■ What to work on:
Scan the data for "potentials" and copy the lines it appears in.

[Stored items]
──────────

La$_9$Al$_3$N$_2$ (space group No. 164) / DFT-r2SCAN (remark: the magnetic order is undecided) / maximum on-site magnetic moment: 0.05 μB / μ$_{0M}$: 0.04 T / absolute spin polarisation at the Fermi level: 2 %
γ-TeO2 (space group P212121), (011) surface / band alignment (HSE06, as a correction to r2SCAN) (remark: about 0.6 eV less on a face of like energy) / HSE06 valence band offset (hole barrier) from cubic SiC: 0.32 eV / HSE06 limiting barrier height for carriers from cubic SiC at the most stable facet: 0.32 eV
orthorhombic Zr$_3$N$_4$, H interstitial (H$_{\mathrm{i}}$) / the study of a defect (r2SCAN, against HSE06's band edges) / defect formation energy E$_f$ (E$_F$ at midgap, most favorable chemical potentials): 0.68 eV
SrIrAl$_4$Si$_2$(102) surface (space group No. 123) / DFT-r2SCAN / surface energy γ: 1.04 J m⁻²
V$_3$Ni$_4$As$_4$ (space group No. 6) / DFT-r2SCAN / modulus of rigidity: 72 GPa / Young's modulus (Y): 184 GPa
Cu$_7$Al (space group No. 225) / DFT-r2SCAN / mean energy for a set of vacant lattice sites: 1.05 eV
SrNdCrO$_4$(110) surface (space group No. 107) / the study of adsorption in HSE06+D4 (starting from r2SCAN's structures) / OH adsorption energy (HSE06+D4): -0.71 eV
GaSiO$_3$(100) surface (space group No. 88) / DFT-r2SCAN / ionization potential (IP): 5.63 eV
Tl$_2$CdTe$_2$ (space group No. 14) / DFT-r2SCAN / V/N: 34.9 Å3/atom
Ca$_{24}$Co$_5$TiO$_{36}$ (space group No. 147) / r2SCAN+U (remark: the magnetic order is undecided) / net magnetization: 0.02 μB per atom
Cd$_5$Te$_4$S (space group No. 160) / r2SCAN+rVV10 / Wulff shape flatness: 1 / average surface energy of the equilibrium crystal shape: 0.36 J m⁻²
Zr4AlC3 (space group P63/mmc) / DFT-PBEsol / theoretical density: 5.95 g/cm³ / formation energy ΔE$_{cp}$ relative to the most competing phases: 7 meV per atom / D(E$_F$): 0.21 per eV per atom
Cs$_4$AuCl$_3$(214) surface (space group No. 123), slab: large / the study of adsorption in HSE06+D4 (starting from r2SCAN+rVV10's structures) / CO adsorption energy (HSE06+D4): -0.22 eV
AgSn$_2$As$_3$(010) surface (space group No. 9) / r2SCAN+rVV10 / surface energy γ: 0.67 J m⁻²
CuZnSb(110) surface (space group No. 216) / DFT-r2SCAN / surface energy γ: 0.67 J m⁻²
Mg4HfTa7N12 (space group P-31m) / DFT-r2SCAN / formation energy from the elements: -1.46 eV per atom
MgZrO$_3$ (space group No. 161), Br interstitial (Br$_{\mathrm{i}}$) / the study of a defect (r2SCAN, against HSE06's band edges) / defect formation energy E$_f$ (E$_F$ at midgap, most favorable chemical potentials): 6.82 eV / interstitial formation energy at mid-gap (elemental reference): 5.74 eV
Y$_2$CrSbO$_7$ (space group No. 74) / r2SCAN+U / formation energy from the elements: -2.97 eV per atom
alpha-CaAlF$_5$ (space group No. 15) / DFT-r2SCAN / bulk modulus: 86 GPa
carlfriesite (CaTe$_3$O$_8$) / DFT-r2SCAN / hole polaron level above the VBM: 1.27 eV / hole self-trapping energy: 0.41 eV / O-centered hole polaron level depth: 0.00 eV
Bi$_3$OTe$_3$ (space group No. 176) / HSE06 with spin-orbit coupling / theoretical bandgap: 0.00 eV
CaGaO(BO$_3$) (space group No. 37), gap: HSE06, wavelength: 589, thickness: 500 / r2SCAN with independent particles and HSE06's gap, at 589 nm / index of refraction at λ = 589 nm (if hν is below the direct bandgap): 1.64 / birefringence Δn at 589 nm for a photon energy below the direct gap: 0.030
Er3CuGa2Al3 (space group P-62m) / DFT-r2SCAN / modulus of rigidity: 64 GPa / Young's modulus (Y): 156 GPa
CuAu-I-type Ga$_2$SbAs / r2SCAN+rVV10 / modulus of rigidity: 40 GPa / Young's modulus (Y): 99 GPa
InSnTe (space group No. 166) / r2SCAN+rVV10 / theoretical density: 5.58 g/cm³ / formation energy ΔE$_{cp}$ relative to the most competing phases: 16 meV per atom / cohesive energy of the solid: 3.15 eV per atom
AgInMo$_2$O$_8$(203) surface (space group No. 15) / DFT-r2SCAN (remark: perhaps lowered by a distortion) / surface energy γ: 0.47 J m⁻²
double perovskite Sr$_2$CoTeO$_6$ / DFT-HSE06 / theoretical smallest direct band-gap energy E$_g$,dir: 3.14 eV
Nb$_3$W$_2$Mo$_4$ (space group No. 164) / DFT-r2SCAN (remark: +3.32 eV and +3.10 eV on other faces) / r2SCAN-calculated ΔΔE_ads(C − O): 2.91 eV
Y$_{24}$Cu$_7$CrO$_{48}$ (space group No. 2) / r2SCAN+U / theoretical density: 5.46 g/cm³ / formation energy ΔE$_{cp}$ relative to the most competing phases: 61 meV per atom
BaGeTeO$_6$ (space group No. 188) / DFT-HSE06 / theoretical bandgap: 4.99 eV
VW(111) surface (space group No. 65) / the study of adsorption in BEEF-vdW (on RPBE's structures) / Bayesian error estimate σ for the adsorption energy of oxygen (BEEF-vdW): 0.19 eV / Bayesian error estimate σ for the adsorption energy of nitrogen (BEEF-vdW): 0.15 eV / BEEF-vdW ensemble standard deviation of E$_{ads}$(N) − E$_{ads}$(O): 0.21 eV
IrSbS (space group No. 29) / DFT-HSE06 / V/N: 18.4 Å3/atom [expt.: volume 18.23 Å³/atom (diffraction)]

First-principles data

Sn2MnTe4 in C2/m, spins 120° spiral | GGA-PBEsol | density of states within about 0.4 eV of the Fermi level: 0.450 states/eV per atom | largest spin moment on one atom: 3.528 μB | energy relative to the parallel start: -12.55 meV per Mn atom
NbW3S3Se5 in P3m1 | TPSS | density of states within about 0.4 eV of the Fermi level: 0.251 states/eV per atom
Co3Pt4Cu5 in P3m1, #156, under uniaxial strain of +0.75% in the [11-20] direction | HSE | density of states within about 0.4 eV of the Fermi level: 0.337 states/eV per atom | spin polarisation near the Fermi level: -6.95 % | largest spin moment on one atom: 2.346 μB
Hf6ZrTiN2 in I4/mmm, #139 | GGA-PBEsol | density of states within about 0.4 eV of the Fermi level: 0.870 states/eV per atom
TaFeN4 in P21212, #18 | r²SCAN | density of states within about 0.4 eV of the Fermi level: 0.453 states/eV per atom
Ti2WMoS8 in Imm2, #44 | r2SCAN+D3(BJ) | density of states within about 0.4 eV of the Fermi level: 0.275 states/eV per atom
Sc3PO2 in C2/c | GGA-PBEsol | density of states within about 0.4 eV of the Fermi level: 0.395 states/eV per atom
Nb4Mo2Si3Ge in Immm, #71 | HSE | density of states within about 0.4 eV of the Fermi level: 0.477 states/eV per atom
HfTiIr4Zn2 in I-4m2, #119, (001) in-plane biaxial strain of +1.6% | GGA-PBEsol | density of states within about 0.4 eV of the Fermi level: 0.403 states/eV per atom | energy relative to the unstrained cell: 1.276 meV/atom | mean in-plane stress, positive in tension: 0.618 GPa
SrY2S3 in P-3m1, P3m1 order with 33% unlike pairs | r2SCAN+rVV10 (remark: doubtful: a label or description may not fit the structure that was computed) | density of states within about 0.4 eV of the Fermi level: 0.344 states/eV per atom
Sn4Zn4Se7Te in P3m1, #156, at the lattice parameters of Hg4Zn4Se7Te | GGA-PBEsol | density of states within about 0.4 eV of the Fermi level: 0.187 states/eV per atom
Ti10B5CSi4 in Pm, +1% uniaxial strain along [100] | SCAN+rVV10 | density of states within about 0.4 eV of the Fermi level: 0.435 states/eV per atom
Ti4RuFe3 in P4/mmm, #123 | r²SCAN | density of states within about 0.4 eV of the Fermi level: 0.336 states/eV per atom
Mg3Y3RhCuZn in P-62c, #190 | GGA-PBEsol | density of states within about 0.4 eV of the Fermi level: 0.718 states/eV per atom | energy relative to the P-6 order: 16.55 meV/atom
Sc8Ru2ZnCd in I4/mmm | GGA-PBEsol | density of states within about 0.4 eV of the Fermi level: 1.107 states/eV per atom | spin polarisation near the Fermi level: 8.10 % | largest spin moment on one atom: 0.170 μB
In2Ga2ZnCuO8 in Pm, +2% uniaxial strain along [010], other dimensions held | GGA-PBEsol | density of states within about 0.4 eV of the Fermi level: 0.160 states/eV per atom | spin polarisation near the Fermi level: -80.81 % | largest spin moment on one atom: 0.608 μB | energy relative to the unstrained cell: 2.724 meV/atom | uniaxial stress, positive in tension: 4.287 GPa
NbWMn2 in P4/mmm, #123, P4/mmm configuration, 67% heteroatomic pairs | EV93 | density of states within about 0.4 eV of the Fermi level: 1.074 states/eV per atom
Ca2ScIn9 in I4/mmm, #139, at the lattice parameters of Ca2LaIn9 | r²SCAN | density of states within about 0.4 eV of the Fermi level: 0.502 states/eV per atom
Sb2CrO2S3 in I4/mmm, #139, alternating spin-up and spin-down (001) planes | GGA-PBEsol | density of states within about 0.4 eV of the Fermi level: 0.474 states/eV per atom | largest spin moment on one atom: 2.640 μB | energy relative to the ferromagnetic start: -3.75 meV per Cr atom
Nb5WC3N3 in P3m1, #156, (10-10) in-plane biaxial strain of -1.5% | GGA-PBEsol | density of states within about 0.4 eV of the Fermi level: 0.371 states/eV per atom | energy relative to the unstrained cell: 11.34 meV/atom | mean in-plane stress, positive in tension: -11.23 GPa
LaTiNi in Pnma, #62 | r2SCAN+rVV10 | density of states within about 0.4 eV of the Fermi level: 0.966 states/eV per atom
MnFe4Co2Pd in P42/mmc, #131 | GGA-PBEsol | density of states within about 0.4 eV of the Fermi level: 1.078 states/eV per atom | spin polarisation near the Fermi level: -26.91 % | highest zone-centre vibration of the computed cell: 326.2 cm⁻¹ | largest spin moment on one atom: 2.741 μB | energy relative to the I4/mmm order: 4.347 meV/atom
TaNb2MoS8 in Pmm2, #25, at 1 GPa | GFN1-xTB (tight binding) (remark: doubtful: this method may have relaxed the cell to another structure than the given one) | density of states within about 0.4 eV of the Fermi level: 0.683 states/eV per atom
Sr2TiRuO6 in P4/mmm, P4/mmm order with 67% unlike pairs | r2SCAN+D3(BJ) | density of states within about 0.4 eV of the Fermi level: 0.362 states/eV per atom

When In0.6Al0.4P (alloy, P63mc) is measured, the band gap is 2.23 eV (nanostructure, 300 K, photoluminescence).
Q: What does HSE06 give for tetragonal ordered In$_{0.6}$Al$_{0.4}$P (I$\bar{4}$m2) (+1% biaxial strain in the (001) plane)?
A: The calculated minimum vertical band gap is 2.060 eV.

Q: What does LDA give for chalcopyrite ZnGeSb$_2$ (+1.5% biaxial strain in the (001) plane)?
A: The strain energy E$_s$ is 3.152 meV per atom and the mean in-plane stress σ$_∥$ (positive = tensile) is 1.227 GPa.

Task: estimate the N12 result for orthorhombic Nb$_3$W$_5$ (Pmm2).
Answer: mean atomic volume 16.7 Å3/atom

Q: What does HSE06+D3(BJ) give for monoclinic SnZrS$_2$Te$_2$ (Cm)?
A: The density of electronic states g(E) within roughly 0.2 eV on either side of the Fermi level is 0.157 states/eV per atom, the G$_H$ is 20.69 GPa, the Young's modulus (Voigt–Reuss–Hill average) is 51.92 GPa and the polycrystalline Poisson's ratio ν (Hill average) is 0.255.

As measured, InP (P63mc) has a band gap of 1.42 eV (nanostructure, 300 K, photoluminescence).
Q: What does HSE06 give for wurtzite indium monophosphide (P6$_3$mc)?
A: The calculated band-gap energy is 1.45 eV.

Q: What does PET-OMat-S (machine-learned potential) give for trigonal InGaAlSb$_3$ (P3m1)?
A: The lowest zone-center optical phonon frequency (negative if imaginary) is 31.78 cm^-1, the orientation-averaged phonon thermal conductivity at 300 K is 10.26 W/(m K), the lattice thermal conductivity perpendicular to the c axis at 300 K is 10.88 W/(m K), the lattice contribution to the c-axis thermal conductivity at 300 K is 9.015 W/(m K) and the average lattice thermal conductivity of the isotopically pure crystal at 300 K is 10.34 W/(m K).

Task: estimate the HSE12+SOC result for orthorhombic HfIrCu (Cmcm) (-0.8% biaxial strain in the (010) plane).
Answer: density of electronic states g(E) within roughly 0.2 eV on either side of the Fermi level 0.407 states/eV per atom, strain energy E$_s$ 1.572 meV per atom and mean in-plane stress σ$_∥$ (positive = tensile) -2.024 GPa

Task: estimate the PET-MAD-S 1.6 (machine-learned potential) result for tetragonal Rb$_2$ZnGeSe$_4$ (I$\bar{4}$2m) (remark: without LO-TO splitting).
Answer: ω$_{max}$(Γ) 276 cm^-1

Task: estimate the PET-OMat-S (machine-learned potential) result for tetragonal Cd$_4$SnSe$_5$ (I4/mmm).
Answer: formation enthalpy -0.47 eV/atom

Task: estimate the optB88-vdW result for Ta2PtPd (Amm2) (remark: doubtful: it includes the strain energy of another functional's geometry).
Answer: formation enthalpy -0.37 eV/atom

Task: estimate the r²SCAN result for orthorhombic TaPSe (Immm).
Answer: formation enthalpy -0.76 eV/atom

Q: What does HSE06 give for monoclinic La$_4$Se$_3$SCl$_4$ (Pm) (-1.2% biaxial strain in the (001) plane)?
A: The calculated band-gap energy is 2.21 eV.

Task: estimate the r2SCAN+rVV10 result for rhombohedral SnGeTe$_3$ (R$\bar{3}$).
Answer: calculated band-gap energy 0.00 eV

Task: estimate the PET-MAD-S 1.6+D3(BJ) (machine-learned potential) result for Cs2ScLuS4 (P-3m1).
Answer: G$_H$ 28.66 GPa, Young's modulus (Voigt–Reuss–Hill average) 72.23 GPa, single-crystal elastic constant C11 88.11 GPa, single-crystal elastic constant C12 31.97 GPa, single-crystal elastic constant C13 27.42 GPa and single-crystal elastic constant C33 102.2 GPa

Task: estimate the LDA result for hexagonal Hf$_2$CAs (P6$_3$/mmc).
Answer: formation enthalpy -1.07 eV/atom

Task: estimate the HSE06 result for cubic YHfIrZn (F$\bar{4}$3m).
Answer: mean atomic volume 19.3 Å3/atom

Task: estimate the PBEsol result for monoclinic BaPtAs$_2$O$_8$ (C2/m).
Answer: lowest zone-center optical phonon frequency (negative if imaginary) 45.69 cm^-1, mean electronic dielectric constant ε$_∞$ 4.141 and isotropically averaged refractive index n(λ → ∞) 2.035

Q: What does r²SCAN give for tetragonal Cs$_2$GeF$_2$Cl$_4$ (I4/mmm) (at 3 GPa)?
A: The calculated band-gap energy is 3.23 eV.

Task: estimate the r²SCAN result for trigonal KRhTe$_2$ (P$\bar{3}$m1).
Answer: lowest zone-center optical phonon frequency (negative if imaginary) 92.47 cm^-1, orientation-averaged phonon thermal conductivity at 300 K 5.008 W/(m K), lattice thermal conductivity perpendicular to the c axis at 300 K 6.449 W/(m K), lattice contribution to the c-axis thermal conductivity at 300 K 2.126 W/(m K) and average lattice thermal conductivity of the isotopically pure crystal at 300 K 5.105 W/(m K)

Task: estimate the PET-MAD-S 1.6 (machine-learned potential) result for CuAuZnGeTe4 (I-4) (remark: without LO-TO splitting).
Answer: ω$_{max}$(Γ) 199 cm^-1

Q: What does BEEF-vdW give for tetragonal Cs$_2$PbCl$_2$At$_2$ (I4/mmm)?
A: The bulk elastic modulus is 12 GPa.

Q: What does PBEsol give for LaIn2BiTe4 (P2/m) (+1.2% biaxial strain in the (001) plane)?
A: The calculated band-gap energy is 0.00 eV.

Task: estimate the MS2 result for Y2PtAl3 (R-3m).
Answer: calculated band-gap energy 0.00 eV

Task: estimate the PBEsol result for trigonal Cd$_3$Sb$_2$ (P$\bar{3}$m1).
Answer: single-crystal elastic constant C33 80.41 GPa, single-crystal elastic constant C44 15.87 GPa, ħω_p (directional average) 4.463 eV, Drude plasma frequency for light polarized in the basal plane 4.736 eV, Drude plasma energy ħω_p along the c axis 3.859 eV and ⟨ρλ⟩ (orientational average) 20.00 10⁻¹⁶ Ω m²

──────────

■ Solution to the exercise:
orthorhombic Zr$_3$N$_4$, H interstitial (H$_{\mathrm{i}}$) / the study of a defect (r2SCAN, against HSE06's band edges) / defect formation energy E$_f$ (E$_F$ at midgap, most favorable chemical potentials): 0.68 eV
MgZrO$_3$ (space group No. 161), Br interstitial (Br$_{\mathrm{i}}$) / the study of a defect (r2SCAN, against HSE06's band edges) / defect formation energy E$_f$ (E$_F$ at midgap, most favorable chemical potentials): 6.82 eV / interstitial formation energy at mid-gap (elemental reference): 5.74 eV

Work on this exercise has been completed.